It is on this ground that Managing Director of the International Monetary Fund (IMF), Christine Lagarde, recently advised that BRI should only go where it is needed and where countries can “sustainably” handle the debt that will follow.
In light of the criticisms facing BRI, Kaieteur News asked Minister of Finance, Winston Jordan if he feels the initiative is needed in Guyana. From the outset, the Minister made it clear that he agrees with the cautionary advice that has been provided on the project.

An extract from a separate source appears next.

IrCo in P-6m2 by PBEsol+SOC -> density of states within about 0.2 eV of the Fermi level 1.380 states/eV per atom, largest spin moment on one atom 1.625 μB, largest orbital moment on one atom, in size 0.066 μB
monoclinic Nb2SnReSe8 in Cm, no. 8 by DFT-LDA (remark: doubtful: it includes the strain energy of another functional's geometry) -> energy of mixing from Nb3ReSe8 and Sn3ReSe8 in the Cm structure 29.24 meV/atom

Be that as it may, the economist noted that Guyana’s infrastructural deficiencies are actually inhibiting its growth, hence his position, that BRI is needed.
The Minister said that Guyana requires billions of dollars of investments to bring it into the 20th Century much less the 21st. He said that one can easily observe the poor road networks and bridges in and around the country. He said that this is further compounded by the high electricity rates.
The economist said, “If you don’t have cheap energy, it affects the private sector… Most of the people in the private sector have to produce using their own generators. You cannot compete competitively on the international market in such conditions.”
The Finance Minister said that one cannot be cognizant of the infrastructural deficits facing the country and still be against those initiatives, which will address these concerns.
“But I do agree with the caution which says that if you will borrow money, make sure it is used for productive purposes so that the infrastructure itself can allow a regeneration of other economic activities,” the Finance Minister stated.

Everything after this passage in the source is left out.